Two artists one assistant, one driver, one old lady, and loads of packages squeezed into a sedan filling the interior, the roof top and the boot. Over the following two hours we left the city limits and embarked on some spectacular mountain passes. I love the way the scenery changes, in particular the dogs. From the pampered pooch in the city, to the household pet who is out on the suburban streets, to the street dog surviving by its whits in the countryside. For me they serve as an allegory for the wealth, density and access of a region.

Bucaramanga is in the Santander province of Colombia. According to Wikipedia it is the fifth largest economy in Colombia, and has the sixth largest population in country, (1,212,656 people in the metro area alone). It has the nickname of the ‘City of Parks” it is very green and it does not feel like a rushed or busy city. On this day we travelled to Zapatoca, which is to the northeast and at altitude.

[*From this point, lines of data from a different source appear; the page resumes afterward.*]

Relaxed crystal structures

Cs2AuN3 (P4/mmm), relaxed in r2SCAN:
{"group": "P4/mmm", "cell": {"a": 4.101, "c": 10.107}, "sites": [["Au", "1a", 0, 0, 0], ["Cs", "2h", 0.5, 0.5, 0.2256], ["N", "1b", 0, 0, 0.5], ["N", "2g", 0, 0, 0.3835]]}

Cs3Au2N3 (C2/m), relaxed in r2SCAN:
{"group": "C2/m", "cell": {"a": 5.919, "b": 5.928, "c": 13.732, "beta": 95.47}, "sites": [["Cs", "2b", 0, 0.5, 0], ["Cs", "4i", 0.5715, 0, 0.3235], ["Au", "4i", 0.0352, 0, 0.1587], ["N", "2c", 0, 0, 0.5], ["N", "4i", 0.1196, 0, 0.4361]]}

Cs3(N3)Te (Cm), relaxed in r2SCAN:
{"group": "Cm", "cell": {"a": 11.467, "b": 6.305, "c": 7.721, "beta": 97.89}, "sites": [["Cs", "2a", 0, 0, 0], ["Cs", "2a", 0.6792, 0, 0.2656], ["Cs", "2a", 0.3378, 0, 0.6698], ["Te", "2a", 0.3401, 0, 0.172], ["N", "2a", 0.6907, 0, 0.7564], ["N", "2a", 0.6043, 0, 0.8224], ["N", "2a", 0.7776, 0, 0.6897]]}

Cs3(N3)Te (Cm), relaxed in r2SCAN:
{"group": "Cm", "cell": {"a": 11.185, "b": 6.418, "c": 7.813, "beta": 92.45}, "sites": [["Cs", "2a", 0, 0, 0], ["Cs", "2a", 0.3109, 0, 0.3376], ["Cs", "2a", 0.6492, 0, 0.7063], ["N", "2a", 0.5973, 0, 0.2947], ["N", "4b", 0.0961, 0.3165, 0.2976], ["Te", "2a", 0.3235, 0, 0.8365]]}

CuGe2N3 (Imm2), relaxed in r2SCAN:
{"group": "Imm2", "cell": {"a": 9.486, "b": 3.105, "c": 4.536}, "sites": [["Cu", "2a", 0, 0, 0], ["Ge", "4c", 0.3374, 0, 0.0074], ["N", "2b", 0, 0.5, 0.3012], ["N", "4c", 0.3158, 0.5, 0.2401]]}
Relaxed crystal structures

Li2SeO4·H2O (P21), relaxed in PBE:
{"group": "P2_1", "cell": {"a": 5.71, "b": 5.082, "c": 8.58, "beta": 107.31}, "sites": [["Li", "2a", 0.0632, 0, 0.3975], ["Li", "2a", 0.1858, 0.5169, 0.0024], ["H", "2a", 0.4531, 0.8548, 0.3222], ["H", "2a", 0.5088, 0.0917, 0.4491], ["Se", "2a", 0.213, 0.0185, 0.7914], ["O", "2a", 0.0604, 0.14, 0.6089], ["O", "2a", 0.1005, 0.1517, 0.9319], ["O", "2a", 0.1685, 0.6937, 0.7894], ["O", "2a", 0.4057, 0.9361, 0.4127], ["O", "2a", 0.4931, 0.5963, 0.1709]]}

LiB3O5 (P21), relaxed in PBE:
{"group": "P2_1", "cell": {"a": 4.383, "b": 4.344, "c": 7.462, "beta": 109.08}, "sites": [["B", "2a", 0.3268, -0.0307, -0.011], ["B", "2a", 0.7248, 0.0059, 0.8136], ["B", "2a", 0.1281, 0, 0.596], ["Li", "2a", 0.5036, 0.9882, 0.3851], ["O", "2a", 0.4727, 0.9262, 0.6361], ["O", "2a", 0.0536, 0.9267, 0.8026], ["O", "2a", 0.6257, 0.8283, 0.9665], ["O", "2a", 0.2738, 0.8305, 0.1453], ["O", "2a", 0.9264, 0.8225, 0.4428]]}

LiHB2O4 (Pc), relaxed in PBE:
{"group": "Pn", "cell": {"a": 4.492, "b": 4.43, "c": 5.934, "beta": 91.21}, "sites": [["B", "2a", 0, 0.8158, 0.125], ["B", "2a", 0.5421, 0.6859, 0.8584], ["Li", "2a", 0.5162, 0.675, 0.3757], ["O", "2a", 0.4539, 0.8685, 0.6646], ["O", "2a", 0.9553, 0.6298, 0.3234], ["O", "2a", 0.8606, 0.7174, 0.9166], ["O", "2a", 0.8705, 0.198, 0.5721], ["H", "2a", 0.9317, -0.0154, 0.5868]]}

Relaxed structures: LiTi3S6

Biaxial strain was applied to LiTi3S6 in the (0001) plane. Positive strain is tensile. Indices refer to the conventional cell of the ordered crystal (P-3m1). The atoms and the rest of the lattice relaxed, so that the only stress is the imposed one.

LiTi3S6 (P-3m1), +1% biaxial strain in the (0001) plane, relaxed in PBE+D3(BJ):
{"group": "P-3m1", "cell": {"a": 3.4, "c": 17.082}, "sites": [["Li", "1b", 0, 0, 0.5], ["S", "2d", "1/3", "2/3", 0.0827], ["S", "2d", "1/3", "2/3", 0.4087], ["S", "2d", "1/3", "2/3", 0.7602], ["Ti", "1a", 0, 0, 0], ["Ti", "2c", 0, 0, 0.3207]]}

LiTi3S6 (P-3m1), +2% biaxial strain in the (0001) plane, relaxed in PBE+D3(BJ):
{"group": "P-3m1", "cell": {"a": 3.433, "c": 17.018}, "sites": [["Li", "1b", 0, 0, 0.5], ["S", "2d", "1/3", "2/3", 0.0822], ["S", "2d", "1/3", "2/3", 0.4087], ["S", "2d", "1/3", "2/3", 0.7595], ["Ti", "1a", 0, 0, 0], ["Ti", "2c", 0, 0, 0.3208]]}

LiTi3S6 (P-3m1), +3% biaxial strain in the (0001) plane, relaxed in PBE+D3(BJ):
{"group": "P-3m1", "cell": {"a": 3.467, "c": 16.953}, "sites": [["Li", "1b", 0, 0, 0.5], ["S", "2d", "1/3", "2/3", 0.0817], ["S", "2d", "1/3", "2/3", 0.4086], ["S", "2d", "1/3", "2/3", 0.7589], ["Ti", "1a", 0, 0, 0], ["Ti", "2c", 0, 0, 0.3208]]}

LiTi3S6 (P-3m1), +3% biaxial strain in the (0001) plane, other dimensions held, relaxed in PBE+D3(BJ):
{"group": "P-3m1", "cell": {"a": 3.467, "c": 17.149}, "sites": [["Li", "1b", 0, 0, 0.5], ["S", "2d", "1/3", "2/3", 0.081], ["S", "2d", "1/3", "2/3", 0.4088], ["S", "2d", "1/3", "2/3", 0.7572], ["Ti", "1a", 0, 0, 0], ["Ti", "2c", 0, 0, 0.3218]]}

Relaxed surfaces of Cu2HgSiTe2S2 (C2)

Miller indices refer to the conventional cell with roughly a = 12.4 Å, b = 5.9 Å, c = 5.9 Å, beta = 116.1°. A slab's termination, or an adsorbate's site, needn't be the most stable one. Unless it was free, the lattice is the bulk crystal's, which may come from another functional.

A (101) slab (18 Cu, 9 Hg, 18 S, 9 Si and 18 Te atoms), relaxed in r2SCAN+rVV10 with the first 24 atoms held:
72
Lattice="5.7985 0 0 0 15.6516 0 0 0 30.8906" pbc="T T F"
Cu 2.868 8.148 13.206
S 4.261 6.323 13.308
Si 3.165 4.462 13.42
Te 4.572 10.077 13.431
Hg 2.89 12.288 13.42
Te 4.572 14.499 13.409
S 4.261 2.601 13.532
Cu 2.868 0.777 13.634
Cu 5.767 2.37 15.231
S 1.362 0.545 15.334
Hg 5.789 6.51 15.445
Te 1.673 8.721 15.435
Si 0.266 14.336 15.445
Te 1.673 4.299 15.456
S 1.362 12.475 15.557
Cu 5.767 10.65 15.659
Cu 2.868 12.244 17.256
S 4.261 10.419 17.359
Hg 2.89 0.732 17.471
Te 4.572 2.943 17.46
Si 3.165 8.558 17.471
Te 4.572 14.173 17.481
S 4.261 6.697 17.582
Cu 2.868 4.873 17.685
Te 1.908 11.739 6.941
Te 1.739 0.496 7.22
S 1.546 7.706 7.19
S 1.391 4.17 7.3
Cu 0.813 9.68 7.81
Si 0.649 5.998 7.919
Hg 0.403 13.735 7.912
Cu 0.298 2.39 8.112
Cu 2.734 4.049 9.133
Si 3.122 0.384 9.291
S 4.211 2.262 9.272
Te 4.692 10.454 9.277
Cu 2.728 12.302 9.329
Te 4.494 5.978 9.412
Hg 2.924 8.399 9.469
S 4.201 14.151 9.489
S 1.413 12.088 11.242
Cu 5.779 13.913 11.158
Te 1.684 0.197 11.388
Hg 5.766 2.358 11.39
Te 1.641 4.613 11.413
Si 0.264 10.267 11.394
S 1.335 8.373 11.535
Cu 5.753 6.557 11.623
Cu 5.753 6.464 19.267
S 1.335 4.647 19.356
Si 0.264 2.754 19.497
Te 1.641 8.408 19.478
Hg 5.766 10.663 19.5
Te 1.684 12.824 19.502
S 1.413 0.932 19.649
Cu 5.779 14.759 19.733
Hg 2.924 4.621 21.422
S 4.201 14.52 21.402
Te 4.494 7.042 21.479
Cu 2.728 0.718 21.561
Te 4.692 2.566 21.613
S 4.211 10.758 21.619
Si 3.122 12.636 21.6
Cu 2.734 8.971 21.757
Cu 0.298 10.63 22.778
Si 0.649 7.022 22.972
Hg 0.403 14.937 22.979
Cu 0.813 3.34 23.08
S 1.391 8.85 23.591
S 1.546 5.315 23.7
Te 1.739 12.524 23.671
Te 1.908 1.281 23.95

Relaxed structures: Ti5Nb

A uniaxial stress strained Ti5Nb along [001]. Positive strain is tensile. Indices refer to the conventional cell of the ordered crystal (Amm2). The atoms and the rest of the lattice relaxed, so that the only stress is the imposed one.

Ti5Nb (Amm2), relaxed in PBEsol (VASP):
{"group": "Amm2", "cell": {"a": 4.357, "b": 3.265, "c": 14.105}, "sites": [["Nb", "2b", 0.5, 0, 0.4687], ["Ti", "2a", 0, 0, 0.3336], ["Ti", "2a", 0, 0, 0.6668], ["Ti", "2a", 0, 0, 0.9983], ["Ti", "2b", 0.5, 0, 0.1322], ["Ti", "2b", 0.5, 0, 0.8002]]}

Ti5Nb (Amm2), -1% uniaxial strain along [001], relaxed in r2SCAN (VASP):
{"group": "Amm2", "cell": {"a": 4.422, "b": 3.286, "c": 14.338}, "sites": [["Nb", "2b", 0.5, 0, 0.532], ["Ti", "2a", 0, 0, 0.0008], ["Ti", "2a", 0, 0, 0.3323], ["Ti", "2a", 0, 0, 0.6649], ["Ti", "2b", 0.5, 0, 0.2008], ["Ti", "2b", 0.5, 0, 0.8693]]}

Ti5Nb (Amm2), -1% uniaxial strain along [001], relaxed in PBEsol (VASP):
{"group": "Amm2", "cell": {"a": 4.36, "b": 3.285, "c": 13.964}, "sites": [["Nb", "2b", 0.5, 0, 0.4693], ["Ti", "2a", 0, 0, 0.3331], ["Ti", "2a", 0, 0, 0.6663], ["Ti", "2a", 0, 0, 0.9976], ["Ti", "2b", 0.5, 0, 0.1326], ["Ti", "2b", 0.5, 0, 0.801]]}

Ti5Nb (Amm2), -2% uniaxial strain along [001], relaxed in r2SCAN (VASP):
{"group": "Amm2", "cell": {"a": 4.415, "b": 3.316, "c": 14.193}, "sites": [["Nb", "2b", 0.5, 0, 0.4686], ["Ti", "2a", 0, 0, 0.3344], ["Ti", "2a", 0, 0, 0.6671], ["Ti", "2a", 0, 0, 0.9983], ["Ti", "2b", 0.5, 0, 0.1313], ["Ti", "2b", 0.5, 0, 0.8002]]}

Ti5Nb (Amm2), -2% uniaxial strain along [001], relaxed in PBEsol (VASP):
{"group": "Amm2", "cell": {"a": 4.363, "b": 3.307, "c": 13.823}, "sites": [["Nb", "2b", 0.5, 0, 0.4699], ["Ti", "2a", 0, 0, 0.3325], ["Ti", "2a", 0, 0, 0.6657], ["Ti", "2a", 0, 0, 0.9969], ["Ti", "2b", 0.5, 0, 0.1331], ["Ti", "2b", 0.5, 0, 0.8018]]}

Ti5Nb (Amm2), -3% uniaxial strain along [001], relaxed in r2SCAN (VASP):
{"group": "Amm2", "cell": {"a": 4.413, "b": 3.344, "c": 14.048}, "sites": [["Nb", "2b", 0.5, 0, 0.4693], ["Ti", "2a", 0, 0, 0.3336], ["Ti", "2a", 0, 0, 0.6663], ["Ti", "2a", 0, 0, 0.9974], ["Ti", "2b", 0.5, 0, 0.1319], ["Ti", "2b", 0.5, 0, 0.8012]]}

Ti5Nb (Amm2), -3% uniaxial strain along [001], relaxed in PBEsol (VASP):
{"group": "Amm2", "cell": {"a": 4.358, "b": 3.336, "c": 13.682}, "sites": [["Nb", "2b", 0.5, 0, 0.4705], ["Ti", "2a", 0, 0, 0.3317], ["Ti", "2a", 0, 0, 0.6651], ["Ti", "2a", 0, 0, 0.9962], ["Ti", "2b", 0.5, 0, 0.1338], ["Ti", "2b", 0.5, 0, 0.8026]]}

Ti5Nb (Amm2), -3% uniaxial strain along [001], other dimensions held, relaxed in r2SCAN (VASP):
{"group": "Amm2", "cell": {"a": 4.434, "b": 3.253, "c": 14.048}, "sites": [["Nb", "2b", 0.5, 0, 0.4688], ["Ti", "2a", 0, 0, 0.3343], ["Ti", "2a", 0, 0, 0.6669], ["Ti", "2a", 0, 0, 0.9982], ["Ti", "2b", 0.5, 0, 0.1313], ["Ti", "2b", 0.5, 0, 0.8003]]}

Ti5Nb (Amm2), -3% uniaxial strain along [001], other dimensions held, relaxed in PBEsol (VASP):
{"group": "Amm2", "cell": {"a": 4.357, "b": 3.265, "c": 13.682}, "sites": [["Nb", "2b", 0.5, 0, 0.5298], ["Ti", "2a", 0, 0, 0.0033], ["Ti", "2a", 0, 0, 0.3347], ["Ti", "2a", 0, 0, 0.668], ["Ti", "2b", 0.5, 0, 0.198], ["Ti", "2b", 0.5, 0, 0.8665]]}

Relaxed structures: Zn3SSe2

In Zn3SSe2, every Zn atom was replaced by Mg or Cd. Each began in the structure of Zn3SSe2, and the atoms and the lattice relaxed within its symmetry.

Zn3SSe2 (P3m1), relaxed in PBEsol (Quantum ESPRESSO):
{"group": "P3m1", "cell": {"a": 3.915, "c": 9.598}, "sites": [["S", "1a", 0, 0, 0.7487], ["Se", "1b", "1/3", "2/3", 0.422], ["Se", "1c", "2/3", "1/3", 0.0798], ["Zn", "1a", 0, 0, 0.9901], ["Zn", "1b", "1/3", "2/3", 0.6762], ["Zn", "1c", "2/3", "1/3", 0.3331]]}

Zn3SSe2 (P3m1), relaxed in LDA (CP2K):
{"group": "P3m1", "cell": {"a": 3.885, "c": 9.524}, "sites": [["S", "1a", 0, 0, 0.7487], ["Se", "1b", "1/3", "2/3", 0.4221], ["Se", "1c", "2/3", "1/3", 0.0797], ["Zn", "1a", 0, 0, 0.9901], ["Zn", "1b", "1/3", "2/3", 0.6765], ["Zn", "1c", "2/3", "1/3", 0.333]]}

Mg3SSe2 (P3m1), relaxed in PBEsol (Quantum ESPRESSO):
{"group": "P3m1", "cell": {"a": 4.126, "c": 10.127}, "sites": [["Mg", "1a", 0, 0, 0.9898], ["Mg", "1b", "1/3", "2/3", 0.6764], ["Mg", "1c", "2/3", "1/3", 0.3332], ["S", "1a", 0, 0, 0.7484], ["Se", "1b", "1/3", "2/3", 0.4227], ["Se", "1c", "2/3", "1/3", 0.0795]]}

Cd3SSe2 (P3m1), relaxed in PBEsol (Quantum ESPRESSO):
{"group": "P3m1", "cell": {"a": 4.244, "c": 10.411}, "sites": [["Cd", "1a", 0, 0, 0.9907], ["Cd", "1b", "1/3", "2/3", 0.6758], ["Cd", "1c", "2/3", "1/3", 0.333], ["S", "1a", 0, 0, 0.748], ["Se", "1b", "1/3", "2/3", 0.4222], ["Se", "1c", "2/3", "1/3", 0.0803]]}

Cd3SSe2 (P3m1), relaxed in LDA (CP2K):
{"group": "P3m1", "cell": {"a": 4.213, "c": 10.328}, "sites": [["Cd", "1a", 0, 0, 0.9914], ["Cd", "1b", "1/3", "2/3", 0.6752], ["Cd", "1c", "2/3", "1/3", 0.333], ["S", "1a", 0, 0, 0.7481], ["Se", "1b", "1/3", "2/3", 0.4219], ["Se", "1c", "2/3", "1/3", 0.0804]]}
Relaxed structures: HfZr4N5

The amount of B in HfZr4N5 was varied, by putting it in place of one N atom (site 3 of 3) in cells of 40 and 10 atoms. In each cell the atoms and the lattice relaxed.

B substituting for N (site 3 of 3) in HfZr4N5 (R-3m), 5% B, relaxed in PBEsol (VASP):
{"group": "R3m", "cell": {"a": 6.438, "c": 39.538}, "sites": [["B", "3a", 0, 0, 0.6996], ["Hf", "3a", 0, 0, 0], ["Hf", "9b", 0.0009, 0.5004, 0.9997], ["N", "3a", 0, 0, 0.1011], ["N", "3a", 0, 0, 0.3002], ["N", "3a", 0, 0, 0.5002], ["N", "3a", 0, 0, 0.9001], ["N", "9b", 0.0005, 0.5002, 0.9001], ["N", "9b", 0.0015, 0.5008, 0.1002], ["N", "9b", 0.1668, 0.3336, 0.8334], ["N", "9b", 0.1668, 0.3337, 0.0318], ["N", "9b", 0.1682, 0.3364, 0.6341], ["Zr", "3a", 0, 0, 0.2002], ["Zr", "3a", 0, 0, 0.3998], ["Zr", "3a", 0, 0, 0.6001], ["Zr", "3a", 0, 0, 0.7998], ["Zr", "9b", 0.0001, 0.5, 0.2002], ["Zr", "9b", 0.0011, 0.5006, 0.5998], ["Zr", "9b", 0.1672, 0.3344, 0.1335], ["Zr", "9b", 0.1675, 0.335, 0.7334]]}

B substituting for N (site 3 of 3) in HfZr4N5 (R-3m), 20% B, relaxed in PBEsol (VASP):
10
Lattice="1.6282 2.8201 0 -1.6282 2.8201 0 0 -1.88 13.2695" pbc="T T T"
B 0 3.76 1.301
Zr 0 1.88 2.699
N 0 0 4.086
Zr 0 3.76 5.366
N 0 1.88 6.645
Zr 0 0 7.968
N 0 3.76 9.289
Zr 0 1.88 10.563
N 0 0 11.863
Hf 0 3.76 13.203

It was built in the early 17th century by the Spanish conquistadors. It remains preserved by strict building regulations. More so, it remains preserved by the residents pride and tenderness. There are living flowerpots on the external walls of the houses and shops. The town is clean beyond belief. The church is spectacular with carved wooden doors and holding a position of pride at the top of a hill and in front of the central square where everyone congregates.


Most striking is the warmth of the people. All the people. I have to say that this show was performed to some of the sweetest teenagers I have ever met. Ofcourse some came to see the curious foreigner, to help, to be close, others hung back. When it came to participating, sharing and enjoying stories all were in it together – teens, parents and children. They stayed back to talk, to touch the puppets and to spend time. They laughed, hugged and joked freely and made me feel relaxed and happy to be here. At the end of my time here my only thought was; “This is a place I could live.”


There are numerous little towns in this world and I feel privileged to have visited this one as a storyteller, to be received with warmth and to be continuing my adventures.